In one instance, girders placed after the road closure were not sitting squarely on the abutments. The project team leveled the girders at the pier supports with shims and pressed on. When unexpected rain softened subgrade soil, more suitable soil was brought in quickly to stabilize the soil for paving. Near the upper bridge, a rock fissure channeled water into the roadway subgrade. The project team worked together to design a drainage system that redirected the water. While project teams often encounter unexpected obstacles, what set this project apart was the team’s collective ability to respond quickly and effectively. According to DMJM Harris Project Principal Mark Mehalko, P.E., that degree of partnership and cohesiveness is a direct result of the VECP process.
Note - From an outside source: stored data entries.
Relaxed surfaces of InBi2Mn3O11 (Pn-3)

Miller indices refer to the conventional cell with roughly a = 9.0 Å. A slab's termination, or an adsorbate's site, needn't be the most stable one. Unless it was free, the lattice is the bulk crystal's, which may come from another functional.

A (111) slab with O added as an adsorbate (16 Bi, 8 In, 24 Mn and 89 O atoms, net moment 64 μB), relaxed in RPBE with the first 100 atoms held:
137
Lattice="12.9804 0 0 6.4902 11.2413 0 0 0 25.8393" pbc="T T F"
O 5.316 1.191 5.716
O 9.291 4.008 5.716
O 4.864 6.042 5.716
O 0 0 6.057
O 15.248 6.006 6.853
O 10.558 6.275 6.853
O 13.135 10.202 6.853
Mn 5.554 0.259 6.989
Mn 9.979 4.68 6.989
Mn 3.938 6.302 6.989
Bi 13.194 2.1 7.085
Bi 8.202 10.006 7.085
Bi 17.545 10.376 7.085
O 9.051 0.288 7.657
O 2.214 3.259 7.657
O 8.206 7.695 7.657
O 11.069 3.638 7.88
O 17.275 7.767 7.88
O 10.596 11.077 7.88
Bi 6.49 3.747 8.142
O 6.527 1.043 8.22
O 4.13 5.067 8.22
O 8.814 5.131 8.22
O 1.476 0.734 8.262
O 11.607 0.911 8.262
O 6.388 9.596 8.262
Mn 15.118 4.929 8.492
O 13.272 5.265 8.453
Mn 9.69 6.926 8.492
O 10.904 8.356 8.453
O 14.765 8.861 8.453
Mn 14.133 10.628 8.492
In 12.98 7.494 9.125
In 9.74 1.717 9.204
In 3.107 1.948 9.204
In 6.623 7.576 9.204
Mn 11.979 4.373 9.542
Mn 16.184 8.187 9.542
Mn 10.778 9.922 9.542
O 12.99 2.761 9.584
O 7.885 2.906 9.615
O 5.064 2.959 9.615
O 6.521 5.376 9.615
O 8.876 9.853 9.584
O 17.075 9.869 9.584
O 11.118 6.061 9.651
O 15.153 6.598 9.651
O 12.67 9.824 9.651
Bi 0 0 9.924
O 8.339 0.081 10.157
O 2.391 3.979 10.157
O 8.741 7.181 10.157
O 4.21 0.415 10.497
O 10.516 3.439 10.497
O 4.744 7.388 10.497
O 10.766 0.859 11.013
O 1.851 1.488 11.013
O 6.853 8.894 11.013
Bi 6.327 1.664 11.083
Bi 8.376 4.647 11.083
O 12.917 4.768 11.12
Bi 4.768 4.93 11.083
O 15.373 8.802 11.12
O 10.651 8.912 11.12
Mn 13.946 3.185 11.168
Mn 8.766 8.813 11.168
Mn 16.229 10.485 11.168
O 12.98 7.494 11.374
O 6.49 3.747 11.965
Mn 3.241 0.757 12.171
O 8.819 2.329 12.219
O 4.098 2.439 12.219
Mn 10.704 2.429 12.171
O 6.554 6.473 12.219
Mn 5.525 8.056 12.171
O 12.617 2.347 12.326
Bi 14.703 6.311 12.256
Bi 11.094 6.594 12.256
Bi 13.144 9.578 12.256
O 17.619 9.753 12.326
O 8.705 10.382 12.326
O 14.726 3.853 12.842
O 8.954 7.803 12.842
O 15.261 10.827 12.842
O 10.73 4.061 13.183
O 17.079 7.262 13.183
O 11.132 11.16 13.183
Bi 0 0 13.416
O 6.8 1.417 13.689
O 4.317 4.644 13.689
O 8.353 5.181 13.689
O 12.95 5.865 13.725
O 11.585 8.335 13.725
O 14.406 8.282 13.725
Mn 8.692 1.319 13.798
O 2.395 1.372 13.756
O 10.594 1.388 13.756
Mn 3.286 3.054 13.798
Mn 7.492 6.868 13.798
O 6.481 8.481 13.756
In 12.836 3.686 14.125
In 9.756 9.532 14.127
In 6.487 3.74 14.213
In 16.35 9.309 14.175
Mn 5.345 0.622 14.837
Mn 9.772 4.31 14.842
Mn 4.369 6.312 14.838
O 4.71 2.389 14.887
O 8.562 2.883 14.884
O 6.202 5.964 14.88
O 13.087 1.66 15.073
O 10.627 6.096 15.114
O 15.34 6.182 15.149
O 12.874 10.199 15.081
O 7.877 10.325 15.078
O 18.008 10.51 15.083
Bi 13.034 7.524 15.248
O 8.886 0.15 15.436
O 2.219 3.48 15.47
O 8.382 7.58 15.477
O 11.257 3.549 15.682
O 17.31 7.965 15.666
O 10.423 10.973 15.687
Bi 1.933 0.87 16.248
Bi 11.277 1.245 16.248
Mn 9.483 6.547 16.344
Bi 6.29 9.15 16.262
Mn 13.923 10.883 16.298
O 6.417 1.014 16.437
Mn 15.553 4.938 16.356
O 8.899 4.961 16.496
O 4.238 5.223 16.488
O 14.707 9.015 16.804
O 0.01 0.013 17.283
O 14.65 5.177 17.648
O 10.192 7.211 17.61
O 14.049 9.882 17.725

A (111) slab with O added as an adsorbate (16 Bi, 8 In, 24 Mn and 89 O atoms, net moment 64 μB), relaxed in RPBE with the first 100 atoms held:
137
Lattice="12.9804 0 0 6.4902 11.2413 0 0 0 25.8393" pbc="T T F"
O 5.316 1.191 5.716
O 9.291 4.008 5.716
O 4.864 6.042 5.716
O 0 0 6.057
O 15.248 6.006 6.853
O 10.558 6.275 6.853
O 13.135 10.202 6.853
Mn 5.554 0.259 6.989
Mn 9.979 4.68 6.989
Mn 3.938 6.302 6.989
Bi 13.194 2.1 7.085
Bi 8.202 10.006 7.085
Bi 17.545 10.376 7.085
O 9.051 0.288 7.657
O 2.214 3.259 7.657
O 8.206 7.695 7.657
O 11.069 3.638 7.88
O 17.275 7.767 7.88
O 10.596 11.077 7.88
Bi 6.49 3.747 8.142
O 6.527 1.043 8.22
O 4.13 5.067 8.22
O 8.814 5.131 8.22
O 1.476 0.734 8.262
O 11.607 0.911 8.262
O 6.388 9.596 8.262
Mn 15.118 4.929 8.492
O 13.272 5.265 8.453
Mn 9.69 6.926 8.492
O 10.904 8.356 8.453
O 14.765 8.861 8.453
Mn 14.133 10.628 8.492
In 12.98 7.494 9.125
In 9.74 1.717 9.204
In 3.107 1.948 9.204
In 6.623 7.576 9.204
Mn 11.979 4.373 9.542
Mn 16.184 8.187 9.542
Mn 10.778 9.922 9.542
O 12.99 2.761 9.584
O 7.885 2.906 9.615
O 5.064 2.959 9.615
O 6.521 5.376 9.615
O 8.876 9.853 9.584
O 17.075 9.869 9.584
O 11.118 6.061 9.651
O 15.153 6.598 9.651
O 12.67 9.824 9.651
Bi 0 0 9.924
O 8.339 0.081 10.157
O 2.391 3.979 10.157
O 8.741 7.181 10.157
O 4.21 0.415 10.497
O 10.516 3.439 10.497
O 4.744 7.388 10.497
O 10.766 0.859 11.013
O 1.851 1.488 11.013
O 6.853 8.894 11.013
Bi 6.327 1.664 11.083
Bi 8.376 4.647 11.083
O 12.917 4.768 11.12
Bi 4.768 4.93 11.083
O 15.373 8.802 11.12
O 10.651 8.912 11.12
Mn 13.946 3.185 11.168
Mn 8.766 8.813 11.168
Mn 16.229 10.485 11.168
O 12.98 7.494 11.374
O 6.49 3.747 11.965
Mn 3.241 0.757 12.171
O 8.819 2.329 12.219
O 4.098 2.439 12.219
Mn 10.704 2.429 12.171
O 6.554 6.473 12.219
Mn 5.525 8.056 12.171
O 12.617 2.347 12.326
Bi 14.703 6.311 12.256
Bi 11.094 6.594 12.256
Bi 13.144 9.578 12.256
O 17.619 9.753 12.326
O 8.705 10.382 12.326
O 14.726 3.853 12.842
O 8.954 7.803 12.842
O 15.261 10.827 12.842
O 10.73 4.061 13.183
O 17.079 7.262 13.183
O 11.132 11.16 13.183
Bi 0 0 13.416
O 6.8 1.417 13.689
O 4.317 4.644 13.689
O 8.353 5.181 13.689
O 12.95 5.865 13.725
O 11.585 8.335 13.725
O 14.406 8.282 13.725
Mn 8.692 1.319 13.798
O 2.395 1.372 13.756
O 10.594 1.388 13.756
Mn 3.286 3.054 13.798
Mn 7.492 6.868 13.798
O 6.481 8.481 13.756
In 12.888 3.664 14.137
In 16.344 9.329 14.137
In 9.71 9.49 14.137
In 6.49 3.747 14.218
Mn 5.401 0.6 14.828
Mn 9.76 4.378 14.828
Mn 4.309 6.264 14.828
O 4.677 2.356 14.901
O 8.601 2.872 14.901
O 6.192 6.013 14.901
O 13.038 1.616 15.121
O 10.618 6.128 15.09
O 15.345 6.132 15.09
O 12.978 10.223 15.09
O 7.861 10.384 15.121
O 18.042 10.483 15.121
Bi 12.98 7.494 15.192
O 8.921 0.147 15.427
O 2.157 3.442 15.427
O 8.392 7.652 15.427
O 11.26 3.594 15.672
O 17.218 7.954 15.672
O 10.463 10.934 15.672
Bi 2.2 0.964 16.034
Bi 11.045 1.423 16.034
Bi 6.225 8.854 16.034
Mn 15.519 4.913 16.373
Mn 9.476 6.586 16.373
Mn 13.946 10.983 16.373
O 6.354 1.056 16.46
O 8.889 4.975 16.46
O 4.228 5.21 16.46
O 14.604 5.153 17.657
O 10.141 7.259 17.657
O 14.196 10.071 17.657
O 0 0 17.851
O 0 0 19.13

A (111) slab with Cl added as an adsorbate (16 Bi, 1 Cl, 8 In, 24 Mn and 88 O atoms, net moment 63 μB), relaxed in RPBE with the first 100 atoms held:
137
Lattice="12.9804 0 0 6.4902 11.2413 0 0 0 25.8393" pbc="T T F"
O 5.316 1.191 5.716
O 9.291 4.008 5.716
O 4.864 6.042 5.716
O 0 0 6.057
O 15.248 6.006 6.853
O 10.558 6.275 6.853
O 13.135 10.202 6.853
Mn 5.554 0.259 6.989
Mn 9.979 4.68 6.989
Mn 3.938 6.302 6.989
Bi 13.194 2.1 7.085
Bi 8.202 10.006 7.085
Bi 17.545 10.376 7.085
O 9.051 0.288 7.657
O 2.214 3.259 7.657
O 8.206 7.695 7.657
O 11.069 3.638 7.88
O 17.275 7.767 7.88
O 10.596 11.077 7.88
Bi 6.49 3.747 8.142
O 6.527 1.043 8.22
O 4.13 5.067 8.22
O 8.814 5.131 8.22
O 1.476 0.734 8.262
O 11.607 0.911 8.262
O 6.388 9.596 8.262
Mn 15.118 4.929 8.492
O 13.272 5.265 8.453
Mn 9.69 6.926 8.492
O 10.904 8.356 8.453
O 14.765 8.861 8.453
Mn 14.133 10.628 8.492
In 12.98 7.494 9.125
In 9.74 1.717 9.204
In 3.107 1.948 9.204
In 6.623 7.576 9.204
Mn 11.979 4.373 9.542
Mn 16.184 8.187 9.542
Mn 10.778 9.922 9.542
O 12.99 2.761 9.584
O 7.885 2.906 9.615
O 5.064 2.959 9.615
O 6.521 5.376 9.615
O 8.876 9.853 9.584
O 17.075 9.869 9.584
O 11.118 6.061 9.651
O 15.153 6.598 9.651
O 12.67 9.824 9.651
Bi 0 0 9.924
O 8.339 0.081 10.157
O 2.391 3.979 10.157
O 8.741 7.181 10.157
O 4.21 0.415 10.497
O 10.516 3.439 10.497
O 4.744 7.388 10.497
O 10.766 0.859 11.013
O 1.851 1.488 11.013
O 6.853 8.894 11.013
Bi 6.327 1.664 11.083
Bi 8.376 4.647 11.083
O 12.917 4.768 11.12
Bi 4.768 4.93 11.083
O 15.373 8.802 11.12
O 10.651 8.912 11.12
Mn 13.946 3.185 11.168
Mn 8.766 8.813 11.168
Mn 16.229 10.485 11.168
O 12.98 7.494 11.374
O 6.49 3.747 11.965
Mn 3.241 0.757 12.171
O 8.819 2.329 12.219
O 4.098 2.439 12.219
Mn 10.704 2.429 12.171
O 6.554 6.473 12.219
Mn 5.525 8.056 12.171
O 12.617 2.347 12.326
Bi 14.703 6.311 12.256
Bi 11.094 6.594 12.256
Bi 13.144 9.578 12.256
O 17.619 9.753 12.326
O 8.705 10.382 12.326
O 14.726 3.853 12.842
O 8.954 7.803 12.842
O 15.261 10.827 12.842
O 10.73 4.061 13.183
O 17.079 7.262 13.183
O 11.132 11.16 13.183
Bi 0 0 13.416
O 6.8 1.417 13.689
O 4.317 4.644 13.689
O 8.353 5.181 13.689
O 12.95 5.865 13.725
O 11.585 8.335 13.725
O 14.406 8.282 13.725
Mn 8.692 1.319 13.798
O 2.395 1.372 13.756
O 10.594 1.388 13.756
Mn 3.286 3.054 13.798
Mn 7.492 6.868 13.798
O 6.481 8.481 13.756
In 16.379 9.277 14.131
In 9.714 9.556 14.143
In 12.858 3.617 14.158
In 6.49 3.748 14.205
Mn 5.326 0.632 14.836
Mn 9.786 4.304 14.831
Mn 4.365 6.313 14.844
O 4.721 2.393 14.881
O 8.571 2.885 14.882
O 6.197 5.97 14.885
O 13.045 1.623 15.075
O 10.647 6.116 15.106
O 15.33 6.183 15.149
O 12.94 10.189 15.136
O 17.973 10.482 15.073
Bi 12.976 7.493 15.19
O 7.853 10.304 15.162
O 8.84 0.177 15.468
O 2.224 3.499 15.477
O 8.392 7.553 15.495
O 11.258 3.599 15.683
O 17.245 7.953 15.688
O 10.443 10.967 15.669
Bi 11.261 1.237 16.23
Mn 15.537 4.938 16.338
Mn 9.501 6.532 16.339
Bi 6.254 9.171 16.346
Mn 13.901 10.985 16.344
O 6.341 1.046 16.49
O 8.911 4.958 16.487
O 4.22 5.213 16.484
Bi 1.978 0.578 16.66
O 19.272 11.231 17.329
O 14.643 5.201 17.629
O 10.251 7.128 17.603
O 14.132 10.064 17.621
Cl 8.925 9.999 18.401

A (111) slab (16 Bi, 8 In, 24 Mn and 88 O atoms, net moment 64 μB), relaxed in RPBE with the first 100 atoms held:
136
Lattice="12.9804 0 0 6.4902 11.2413 0 0 0 25.8393" pbc="T T F"
O 5.316 1.191 5.716
O 9.291 4.008 5.716
O 4.864 6.042 5.716
O 0 0 6.057
O 15.248 6.006 6.853
O 10.558 6.275 6.853
O 13.135 10.202 6.853
Mn 5.554 0.259 6.989
Mn 9.979 4.68 6.989
Mn 3.938 6.302 6.989
Bi 13.194 2.1 7.085
Bi 8.202 10.006 7.085
Bi 17.545 10.376 7.085
O 9.051 0.288 7.657
O 2.214 3.259 7.657
O 8.206 7.695 7.657
O 11.069 3.638 7.88
O 17.275 7.767 7.88
O 10.596 11.077 7.88
Bi 6.49 3.747 8.142
O 6.527 1.043 8.22
O 4.13 5.067 8.22
O 8.814 5.131 8.22
O 1.476 0.734 8.262
O 11.607 0.911 8.262
O 6.388 9.596 8.262
Mn 15.118 4.929 8.492
O 13.272 5.265 8.453
Mn 9.69 6.926 8.492
O 10.904 8.356 8.453
O 14.765 8.861 8.453
Mn 14.133 10.628 8.492
In 12.98 7.494 9.125
In 9.74 1.717 9.204
In 3.107 1.948 9.204
In 6.623 7.576 9.204
Mn 11.979 4.373 9.542
Mn 16.184 8.187 9.542
Mn 10.778 9.922 9.542
O 12.99 2.761 9.584
O 7.885 2.906 9.615
O 5.064 2.959 9.615
O 6.521 5.376 9.615
O 8.876 9.853 9.584
O 17.075 9.869 9.584
O 11.118 6.061 9.651
O 15.153 6.598 9.651
O 12.67 9.824 9.651
Bi 0 0 9.924
O 8.339 0.081 10.157
O 2.391 3.979 10.157
O 8.741 7.181 10.157
O 4.21 0.415 10.497
O 10.516 3.439 10.497
O 4.744 7.388 10.497
O 10.766 0.859 11.013
O 1.851 1.488 11.013
O 6.853 8.894 11.013
Bi 6.327 1.664 11.083
Bi 8.376 4.647 11.083
O 12.917 4.768 11.12
Bi 4.768 4.93 11.083
O 15.373 8.802 11.12
O 10.651 8.912 11.12
Mn 13.946 3.185 11.168
Mn 8.766 8.813 11.168
Mn 16.229 10.485 11.168
O 12.98 7.494 11.374
O 6.49 3.747 11.965
Mn 3.241 0.757 12.171
O 8.819 2.329 12.219
O 4.098 2.439 12.219
Mn 10.704 2.429 12.171
O 6.554 6.473 12.219
Mn 5.525 8.056 12.171
O 12.617 2.347 12.326
Bi 14.703 6.311 12.256
Bi 11.094 6.594 12.256
Bi 13.144 9.578 12.256
O 17.619 9.753 12.326
O 8.705 10.382 12.326
O 14.726 3.853 12.842
O 8.954 7.803 12.842
O 15.261 10.827 12.842
O 10.73 4.061 13.183
O 17.079 7.262 13.183
O 11.132 11.16 13.183
Bi 0 0 13.416
O 6.8 1.417 13.689
O 4.317 4.644 13.689
O 8.353 5.181 13.689
O 12.95 5.865 13.725
O 11.585 8.335 13.725
O 14.406 8.282 13.725
Mn 8.692 1.319 13.798
O 2.395 1.372 13.756
O 10.594 1.388 13.756
Mn 3.286 3.054 13.798
Mn 7.492 6.868 13.798
O 6.481 8.481 13.756
In 12.848 3.665 14.135
In 16.363 9.293 14.135
In 9.731 9.526 14.136
In 6.489 3.745 14.212
Mn 5.336 0.615 14.849
Mn 9.779 4.315 14.846
Mn 4.354 6.312 14.848
O 4.706 2.382 14.886
O 8.567 2.885 14.886
O 6.198 5.976 14.887
O 13.083 1.645 15.078
O 10.654 6.11 15.118
O 15.342 6.173 15.122
O 12.945 10.2 15.125
O 7.862 10.328 15.076
O 17.994 10.508 15.08
Bi 12.98 7.495 15.197
O 8.875 0.167 15.459
O 2.195 3.475 15.459
O 8.4 7.602 15.46
O 11.264 3.546 15.681
O 17.257 7.982 15.683
O 10.419 10.954 15.682
Bi 11.264 1.238 16.249
Bi 1.916 0.86 16.262
Mn 9.491 6.56 16.349
Bi 6.275 9.136 16.251
Mn 15.534 4.938 16.35
Mn 13.918 10.987 16.354
O 6.334 1.044 16.486
O 8.91 4.966 16.486
O 4.224 5.233 16.486
O 0.005 0 17.284
O 14.61 5.197 17.625
O 10.181 7.231 17.622
O 14.162 10.064 17.632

"From environmental issues to road closures to costs, the whole VECP concept was used to examine potential risks and devise the most advantageous plan for this project," Mehalko explained. "But we had to work through some pretty new technical details on the actual design and construction of the bridges. We had precast elements that had to fit-like the precise pier cap and precast abutment cap-elements that we normally don't use. These elements had to fit perfectly to the substructure out in the field. It took a little extra care in terms of dimensioning and detail to make sure that we had a proper fit. But failure to do so could have meant extending the road closure and schedule. That would have negated the value of the VECP. We looked at the components well in advance and made sure that everything was right. And that speaks to the close collaboration across the entire project team. When unexpected challenges presented themselves, the project team was in a perfect position to handle them."

That collaboration extended beyond the project team as well. To facilitate the temporary detour for the two-week closure, CDOT worked closely with Larimer County on issues concerning county road access. After agreeing to take responsibility for signage and maintenance, CDOT was granted use of county roads as a detour alternative. Again, that speaks to the general spirit of cooperation on the project. And it's a spirit that CDOT intends to use again. According to Gabel, CDOT knows a good process when it sees one.

"Obviously, we were really happy with how the project turned out. And we were equally happy with the cooperation that was forthcoming from Lawrence and DMJM Harris. They helped us through our concerns and in the end gave us a very nice project. And as a result, we developed a new value-engineering specification for CDOT. The state already had value-engineering specifications. However, they excluded value-engineering proposals on bridges. The reasoning was that it was counterproductive to discard the considerable amount of time, effort and energy our bridge and design staff put into a bridge design. At least, that was the thinking when that exclusion was made. As a result of this project, though, we re-evaluated that thinking and developed a new specification. We established controls to determine what types of bridges are subject to value engineering. But even within those new limits, we're always open to innovation on these structures. And much of that is a direct result of this project.

"This project is a good example of how we use innovation on difficult jobs, bringing in outside expertise to tap new ideas. Good ideas come from everywhere. And outside experts often have developed new ways to do things. As an agency, we want to be open to that. It’s how public/private partnerships should work."

A goal is a dream with a time limit. When CDOT established the goal of replacing the two bridges over the Big Thompson River, they also followed conventional wisdom and set an industry-standard process and time limit. But through innovative design and value engineering, that timeline changed, dramatically reducing traffic impacts, better protecting the environment and saving both money and time. And if saving time lengthens life, CDOT's bridge replacement project just lengthened life expectancy across the Big Thompson River.